● **List of tasks**:
(1) Using the email thread on the sensitivity analysis proposal, explain in one to three sentences why Robert Kern recommends contributing to SALib.
(2) According to the email thread on the sensitivity analysis proposal, what is the main guiding principle when considering things for inclusion in scipy?

● **Text**:
········

[SciPy-Dev] Sensitivity analysis module proposal

Sun Apr 11 13:55:43 EDT 2021

On Sun, Apr 11, 2021 at 9:07 AM Pamphile Roy <roy.pamphile at gmail.com> wrote:

>
> On 09.04.2021, at 19:51, Robert Kern <robert.kern at gmail.com> wrote:
>
> On Fri, Apr 9, 2021 at 1:42 PM Pamphile Roy <roy.pamphile at gmail.com>
> wrote:
>
>> Hi everyone,
>>
>> I would like to propose to add sensitivity analysis (SA/GSA) functions.
>> Also called uncertainty quantification (UQ) or verification and validation
>> (V&V) depending on the field.
>>
>
> SALib is actively developed. I recommend contributing there if there are
> any gaps that you think need to be filled.
>
> https://salib.readthedocs.io/en/latest/
>
> In my opinion, the fact that a library exists is not contradictory to
> adding some functionalities in SciPy. We are discussing about including
> UNU.RAN which is arguably the same.
> SALib is a nice library, but as a user you will only find it and be
> willing to use it if you already know about SA. Like all niche products.
>

"It exists elsewhere" isn't my argument. While this is obviously a
judgement call, and my opinion isn't necessarily that of anyone else's, I
do have a rough rubric in mind when I consider things for inclusion in
scipy. The main guiding principle is to make important functionality
available to the scientific Python community. If including that
functionality in scipy advances that, great, that's an argument for
inclusion. But sometimes, inclusion inside scipy is just a neutral move,
and I think that's the case here. That's not dispositive, but then we have
to go to more specific reasons, like wanting to use the functionality
inside other parts of scipy (like QMC in SHGO).

········

● **Record set**:
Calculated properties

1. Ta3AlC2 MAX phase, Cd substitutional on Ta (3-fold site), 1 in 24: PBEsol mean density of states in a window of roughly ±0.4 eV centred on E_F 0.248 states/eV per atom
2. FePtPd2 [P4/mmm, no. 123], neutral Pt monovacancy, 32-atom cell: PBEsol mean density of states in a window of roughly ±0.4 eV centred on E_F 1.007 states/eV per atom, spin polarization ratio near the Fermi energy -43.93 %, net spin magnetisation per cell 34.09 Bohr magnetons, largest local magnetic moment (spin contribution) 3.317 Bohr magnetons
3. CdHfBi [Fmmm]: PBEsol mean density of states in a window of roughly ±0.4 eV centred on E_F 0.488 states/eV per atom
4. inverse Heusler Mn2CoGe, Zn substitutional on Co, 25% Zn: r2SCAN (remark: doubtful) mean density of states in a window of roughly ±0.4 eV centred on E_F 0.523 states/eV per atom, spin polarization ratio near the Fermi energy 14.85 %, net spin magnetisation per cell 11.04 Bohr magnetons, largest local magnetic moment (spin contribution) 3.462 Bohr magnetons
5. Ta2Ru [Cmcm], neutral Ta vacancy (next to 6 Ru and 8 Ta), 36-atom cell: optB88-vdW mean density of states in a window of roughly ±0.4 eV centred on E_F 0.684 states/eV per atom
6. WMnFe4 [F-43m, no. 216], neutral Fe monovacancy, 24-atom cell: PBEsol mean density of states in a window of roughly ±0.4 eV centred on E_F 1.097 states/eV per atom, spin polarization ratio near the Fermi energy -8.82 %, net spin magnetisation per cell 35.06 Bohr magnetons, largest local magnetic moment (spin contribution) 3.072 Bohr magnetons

········

● **Solutions to the tasks**:
(1) SALib is actively developed, so he recommends contributing there if there are any gaps that need to be filled.

(2) To make important functionality available to the scientific Python community.